EXERCISE DIRECTIONS: A word-for-word repetition of the records beneath this task is the expected answer.

::::::

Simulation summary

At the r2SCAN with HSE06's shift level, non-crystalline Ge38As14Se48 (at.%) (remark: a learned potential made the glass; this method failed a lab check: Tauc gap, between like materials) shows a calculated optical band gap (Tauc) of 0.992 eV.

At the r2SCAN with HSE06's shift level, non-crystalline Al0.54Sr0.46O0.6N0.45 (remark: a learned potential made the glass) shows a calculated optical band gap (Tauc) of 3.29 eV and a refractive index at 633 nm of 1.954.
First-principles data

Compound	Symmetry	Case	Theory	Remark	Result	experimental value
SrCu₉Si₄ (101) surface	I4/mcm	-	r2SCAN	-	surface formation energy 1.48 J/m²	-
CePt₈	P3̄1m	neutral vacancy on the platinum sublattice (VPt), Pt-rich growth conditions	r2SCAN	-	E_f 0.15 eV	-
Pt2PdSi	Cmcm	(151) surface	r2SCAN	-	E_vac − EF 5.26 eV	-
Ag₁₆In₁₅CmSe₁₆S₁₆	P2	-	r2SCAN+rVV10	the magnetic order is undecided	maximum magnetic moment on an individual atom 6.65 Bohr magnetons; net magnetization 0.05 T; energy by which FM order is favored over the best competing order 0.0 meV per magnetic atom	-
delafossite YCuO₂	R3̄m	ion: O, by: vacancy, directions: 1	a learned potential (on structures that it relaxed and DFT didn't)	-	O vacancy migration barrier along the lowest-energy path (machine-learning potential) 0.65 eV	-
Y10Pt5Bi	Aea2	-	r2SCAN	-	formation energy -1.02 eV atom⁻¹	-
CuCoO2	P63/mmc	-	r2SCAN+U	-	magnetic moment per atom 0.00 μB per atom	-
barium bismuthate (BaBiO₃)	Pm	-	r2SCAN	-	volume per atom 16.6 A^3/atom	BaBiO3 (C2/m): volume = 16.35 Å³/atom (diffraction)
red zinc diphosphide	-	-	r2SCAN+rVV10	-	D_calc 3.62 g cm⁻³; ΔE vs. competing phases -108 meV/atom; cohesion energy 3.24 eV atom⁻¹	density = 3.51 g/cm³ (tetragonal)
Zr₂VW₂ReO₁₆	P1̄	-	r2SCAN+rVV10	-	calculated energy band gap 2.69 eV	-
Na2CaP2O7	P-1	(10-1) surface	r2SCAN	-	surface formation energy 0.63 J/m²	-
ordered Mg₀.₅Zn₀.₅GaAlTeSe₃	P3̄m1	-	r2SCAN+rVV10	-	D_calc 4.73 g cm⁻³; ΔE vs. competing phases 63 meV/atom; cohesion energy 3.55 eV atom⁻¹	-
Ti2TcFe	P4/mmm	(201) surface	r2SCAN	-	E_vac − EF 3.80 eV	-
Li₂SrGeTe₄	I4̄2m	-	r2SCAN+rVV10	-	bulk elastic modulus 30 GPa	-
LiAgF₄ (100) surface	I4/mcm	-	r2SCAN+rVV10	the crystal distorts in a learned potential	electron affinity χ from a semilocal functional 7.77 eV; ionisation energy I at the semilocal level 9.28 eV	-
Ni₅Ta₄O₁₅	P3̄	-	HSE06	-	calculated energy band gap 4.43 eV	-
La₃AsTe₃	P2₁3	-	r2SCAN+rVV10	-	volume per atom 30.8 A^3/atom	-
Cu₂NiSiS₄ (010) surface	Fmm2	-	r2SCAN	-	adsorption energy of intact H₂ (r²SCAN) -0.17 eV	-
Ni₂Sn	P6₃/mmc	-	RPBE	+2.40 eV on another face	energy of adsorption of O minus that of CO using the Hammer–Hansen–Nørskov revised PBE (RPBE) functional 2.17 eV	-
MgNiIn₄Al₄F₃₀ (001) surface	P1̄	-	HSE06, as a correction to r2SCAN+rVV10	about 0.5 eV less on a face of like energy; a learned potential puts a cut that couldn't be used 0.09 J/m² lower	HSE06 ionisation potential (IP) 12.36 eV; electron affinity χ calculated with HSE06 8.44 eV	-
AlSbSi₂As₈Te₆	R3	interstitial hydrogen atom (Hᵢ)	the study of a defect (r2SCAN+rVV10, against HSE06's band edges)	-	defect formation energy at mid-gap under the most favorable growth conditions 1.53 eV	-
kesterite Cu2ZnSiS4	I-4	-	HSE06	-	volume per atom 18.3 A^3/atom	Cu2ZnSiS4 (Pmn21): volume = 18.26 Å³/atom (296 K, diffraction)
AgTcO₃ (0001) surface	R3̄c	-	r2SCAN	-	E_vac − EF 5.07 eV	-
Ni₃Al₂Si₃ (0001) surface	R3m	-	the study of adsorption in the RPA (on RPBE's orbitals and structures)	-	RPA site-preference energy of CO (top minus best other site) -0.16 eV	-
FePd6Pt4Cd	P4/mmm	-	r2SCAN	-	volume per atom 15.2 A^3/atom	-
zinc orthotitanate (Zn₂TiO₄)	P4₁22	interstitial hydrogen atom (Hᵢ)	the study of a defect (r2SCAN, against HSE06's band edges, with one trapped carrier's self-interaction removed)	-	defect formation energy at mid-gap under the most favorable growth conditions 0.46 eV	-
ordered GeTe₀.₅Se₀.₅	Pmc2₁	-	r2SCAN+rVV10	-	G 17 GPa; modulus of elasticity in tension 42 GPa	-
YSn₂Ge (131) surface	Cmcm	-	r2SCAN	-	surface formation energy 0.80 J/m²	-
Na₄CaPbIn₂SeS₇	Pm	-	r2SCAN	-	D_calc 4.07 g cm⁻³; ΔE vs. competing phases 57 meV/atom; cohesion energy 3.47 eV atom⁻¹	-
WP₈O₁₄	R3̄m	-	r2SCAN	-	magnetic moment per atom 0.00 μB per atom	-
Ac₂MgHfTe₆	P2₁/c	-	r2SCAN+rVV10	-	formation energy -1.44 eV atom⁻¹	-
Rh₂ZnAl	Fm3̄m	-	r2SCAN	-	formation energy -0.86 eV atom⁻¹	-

::::::

SOLUTION TO THIS EXERCISE:
Simulation summary

At the r2SCAN with HSE06's shift level, non-crystalline Ge38As14Se48 (at.%) (remark: a learned potential made the glass; this method failed a lab check: Tauc gap, between like materials) shows a calculated optical band gap (Tauc) of 0.992 eV.

At the r2SCAN with HSE06's shift level, non-crystalline Al0.54Sr0.46O0.6N0.45 (remark: a learned potential made the glass) shows a calculated optical band gap (Tauc) of 3.29 eV and a refractive index at 633 nm of 1.954.
First-principles data

Compound	Symmetry	Case	Theory	Remark	Result	experimental value
SrCu₉Si₄ (101) surface	I4/mcm	-	r2SCAN	-	surface formation energy 1.48 J/m²	-
CePt₈	P3̄1m	neutral vacancy on the platinum sublattice (VPt), Pt-rich growth conditions	r2SCAN	-	E_f 0.15 eV	-
Pt2PdSi	Cmcm	(151) surface	r2SCAN	-	E_vac − EF 5.26 eV	-
Ag₁₆In₁₅CmSe₁₆S₁₆	P2	-	r2SCAN+rVV10	the magnetic order is undecided	maximum magnetic moment on an individual atom 6.65 Bohr magnetons; net magnetization 0.05 T; energy by which FM order is favored over the best competing order 0.0 meV per magnetic atom	-
delafossite YCuO₂	R3̄m	ion: O, by: vacancy, directions: 1	a learned potential (on structures that it relaxed and DFT didn't)	-	O vacancy migration barrier along the lowest-energy path (machine-learning potential) 0.65 eV	-
Y10Pt5Bi	Aea2	-	r2SCAN	-	formation energy -1.02 eV atom⁻¹	-
CuCoO2	P63/mmc	-	r2SCAN+U	-	magnetic moment per atom 0.00 μB per atom	-
barium bismuthate (BaBiO₃)	Pm	-	r2SCAN	-	volume per atom 16.6 A^3/atom	BaBiO3 (C2/m): volume = 16.35 Å³/atom (diffraction)
red zinc diphosphide	-	-	r2SCAN+rVV10	-	D_calc 3.62 g cm⁻³; ΔE vs. competing phases -108 meV/atom; cohesion energy 3.24 eV atom⁻¹	density = 3.51 g/cm³ (tetragonal)
Zr₂VW₂ReO₁₆	P1̄	-	r2SCAN+rVV10	-	calculated energy band gap 2.69 eV	-
Na2CaP2O7	P-1	(10-1) surface	r2SCAN	-	surface formation energy 0.63 J/m²	-
ordered Mg₀.₅Zn₀.₅GaAlTeSe₃	P3̄m1	-	r2SCAN+rVV10	-	D_calc 4.73 g cm⁻³; ΔE vs. competing phases 63 meV/atom; cohesion energy 3.55 eV atom⁻¹	-
Ti2TcFe	P4/mmm	(201) surface	r2SCAN	-	E_vac − EF 3.80 eV	-
Li₂SrGeTe₄	I4̄2m	-	r2SCAN+rVV10	-	bulk elastic modulus 30 GPa	-
LiAgF₄ (100) surface	I4/mcm	-	r2SCAN+rVV10	the crystal distorts in a learned potential	electron affinity χ from a semilocal functional 7.77 eV; ionisation energy I at the semilocal level 9.28 eV	-
Ni₅Ta₄O₁₅	P3̄	-	HSE06	-	calculated energy band gap 4.43 eV	-
La₃AsTe₃	P2₁3	-	r2SCAN+rVV10	-	volume per atom 30.8 A^3/atom	-
Cu₂NiSiS₄ (010) surface	Fmm2	-	r2SCAN	-	adsorption energy of intact H₂ (r²SCAN) -0.17 eV	-
Ni₂Sn	P6₃/mmc	-	RPBE	+2.40 eV on another face	energy of adsorption of O minus that of CO using the Hammer–Hansen–Nørskov revised PBE (RPBE) functional 2.17 eV	-
MgNiIn₄Al₄F₃₀ (001) surface	P1̄	-	HSE06, as a correction to r2SCAN+rVV10	about 0.5 eV less on a face of like energy; a learned potential puts a cut that couldn't be used 0.09 J/m² lower	HSE06 ionisation potential (IP) 12.36 eV; electron affinity χ calculated with HSE06 8.44 eV	-
AlSbSi₂As₈Te₆	R3	interstitial hydrogen atom (Hᵢ)	the study of a defect (r2SCAN+rVV10, against HSE06's band edges)	-	defect formation energy at mid-gap under the most favorable growth conditions 1.53 eV	-
kesterite Cu2ZnSiS4	I-4	-	HSE06	-	volume per atom 18.3 A^3/atom	Cu2ZnSiS4 (Pmn21): volume = 18.26 Å³/atom (296 K, diffraction)
AgTcO₃ (0001) surface	R3̄c	-	r2SCAN	-	E_vac − EF 5.07 eV	-
Ni₃Al₂Si₃ (0001) surface	R3m	-	the study of adsorption in the RPA (on RPBE's orbitals and structures)	-	RPA site-preference energy of CO (top minus best other site) -0.16 eV	-
FePd6Pt4Cd	P4/mmm	-	r2SCAN	-	volume per atom 15.2 A^3/atom	-
zinc orthotitanate (Zn₂TiO₄)	P4₁22	interstitial hydrogen atom (Hᵢ)	the study of a defect (r2SCAN, against HSE06's band edges, with one trapped carrier's self-interaction removed)	-	defect formation energy at mid-gap under the most favorable growth conditions 0.46 eV	-
ordered GeTe₀.₅Se₀.₅	Pmc2₁	-	r2SCAN+rVV10	-	G 17 GPa; modulus of elasticity in tension 42 GPa	-
YSn₂Ge (131) surface	Cmcm	-	r2SCAN	-	surface formation energy 0.80 J/m²	-
Na₄CaPbIn₂SeS₇	Pm	-	r2SCAN	-	D_calc 4.07 g cm⁻³; ΔE vs. competing phases 57 meV/atom; cohesion energy 3.47 eV atom⁻¹	-
WP₈O₁₄	R3̄m	-	r2SCAN	-	magnetic moment per atom 0.00 μB per atom	-
Ac₂MgHfTe₆	P2₁/c	-	r2SCAN+rVV10	-	formation energy -1.44 eV atom⁻¹	-
Rh₂ZnAl	Fm3̄m	-	r2SCAN	-	formation energy -0.86 eV atom⁻¹	-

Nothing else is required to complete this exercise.